The French Youth Minister is looking into a report that suggests it is time to rejuvenate politics by imposing a three-term limit and a maximum age of 70 on all elected positions, from president to local councillor. Patrick Kanner is said to be “interested” in the proposals and ready to frame them as a draft law. He is also considering a suggestion that the voting age should be reduced from 18 to 16.


The minister’s chances of getting age limits through the National Assembly (average age 59 years and 10 months) or the Senate (average age 61) appear to be slight. The three-mandate limit will also be resisted as alien to the French political tradition.

“To be a parliamentarian is not a career that starts at 20 and finishes at 65,” said the Socialist MP, René Dosière, 74. “It’s a role people can assume at any time. You cannot bring the same logic to the workplace and to elective office.”

Jacques Chirac remained President until the age of 74 (Getty)

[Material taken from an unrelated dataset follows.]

GGA-PBEsol predicts that MnB2GeO6 (R-3, No. 148) (spin polarization neglected) has an energy relative to the FM-initialized state of 1991 meV per Mn atom. r²SCAN predicts that Cu2InBSe4 (Aem2) has a strong-absorption onset (α = 10 μm⁻¹) of 1.550 eV, a reflectivity at 589 nm of 32.56 %, a refractive index at 589 nm of 3.001, an extinction coefficient at 589 nm of 1.338, a refractive index at 193 nm of 2.101 and an extinction coefficient at 193 nm of 1.858. SCAN gives CsKS (Pnma) (remark: doubtful) a hole eff. mass (directional harmonic avg.) of 1.879 m_0. MACE-MPA-0 (machine-learned potential) predicts that Hf8NiPd (P4/mmm, No. 123) ([110] axis strained uniaxially by +1%) has a strain energy Es of 0.512 meV atom⁻¹ and a σ_uniaxial (tensile > 0) of 0.825 GPa. TASK predicts that SiCl3 (R-3, No. 148) has a computed Eg (direct) of 6.649 eV. LAK predicts that K2SiBr6 (I4/m, No. 87) (remark: doubtful) has a hole eff. mass (directional harmonic avg.) of 1.320 m_0. PET-MAD-S 1.6 (machine-learned potential) predicts that Ge6Si3C (R3m, No. 160) has an arithmetic mean of the Voigt and Reuss shear moduli of 50.78 GPa, a polycrystalline Young's modulus (Hill) of 126.8 GPa, a stiffness matrix element C11 of 152.6 GPa, a stiffness matrix element C12 of 51.35 GPa, a stiffness matrix element C13 of 41.70 GPa and a stiffness matrix element C33 of 183.0 GPa. r2SCAN+D3(BJ) predicts that AsO2 (C2/m, No. 12) has a CBM effective mass of 0.80 m_0. LDA gives Ca5B3O9F (Cm, No. 8) ([100], [010] shear strain component = +6.75%) a computed E_gap of 4.2 eV. LDA (VWN) gives ordered Nb3Al0.5In0.5 (Pm-3, No. 200) a mean density of states in a window of roughly ±0.2 eV centred on EF of 1.426 states/eV per atom. PBE0-1/3 predicts that PbSnO3 (R-3, No. 148) has a computed E_gap of 5.5 eV. Measurements on PbSnO3 (Fd-3m) find a band gap of 2.8 eV (powder, UV-vis diffuse reflectance). GGA-PBEsol gives MgHg2Be2Te5 (R3m) a volume of 29 Å³/atom. r²SCAN gives Zr3TaNb8 (R3m, No. 160) (+1% (10-10) biaxial strain) a unit cell dimension a of 5.463 Å, a lattice parameter c of 27.32 Å, a density of 8.355 g cm⁻³, a mean nearest-neighbour distance of 2.879 Å, a minimum first-shell distance around Zr of 3.180 Å and a maximum distance from Zr to its first-shell neighbors of 3.455 Å. HSE predicts that MnPd2Al4 (R-3m) (spins alternating (0001) planes) has a computed E_gap of 0.0 eV. GW (G0W0@PBEsol) gives SrSc2TiO6 (P4/mmm, No. 123) (using the SrSc2HfO6 cell parameters) a computed E_gap of 0.9 eV. LDA gives chalcopyrite AgGaS2 (I-42d) a stiffness matrix element C13 of 67.82 GPa, a stiffness matrix element C33 of 87.98 GPa, a stiffness matrix element C44 of 24.17 GPa, a Hill-averaged Poisson ratio of 0.379, a longitudinal wave speed cL in a polycrystal of 4.648 km/s and a polycrystalline transverse sound velocity of 2.051 km/s. When AgGaS2 (I-42d) is measured, the C13 is 59.2 GPa (chalcopyrite, Brillouin scattering), the C33 is 75.8 GPa (chalcopyrite, Brillouin scattering), the C44 is 24.9 GPa (average of published measurements) and the Poisson's ratio is 0.37.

France is no longer quite such a gerontocracy as it was when Jacques Chirac remained President until the age of 74 or François Mitterrand stayed in the Elysée Palace until the age of 79. President François Hollande is a sprightly 60. He is, nonetheless, one the oldest leaders in the EU and the oldest leader in the G7. Declared or almost certain candidates for the next presidential election in 2017 include the ex-President Nicolas Sarkozy, 60, and Alain Juppé, 69.

In the lower house, the National Assembly, there are 53 MPs who are 70 or over, out of a total of 575. In the upper house, the Senate, 83 out of 344 senators would be forced to retire if Mr Kanner’s idea were introduced. The relative youth of British politicians has attracted envious glances.

“In Britain, party leaders quit politics after their defeat [in the general election in May], even though they’re only in their forties,” Gael Sliman of the polling company Odoxa pointed out. “In France the system provides for little renewal and promotes the old or very old… and failure. That is not inspiring [for voters].”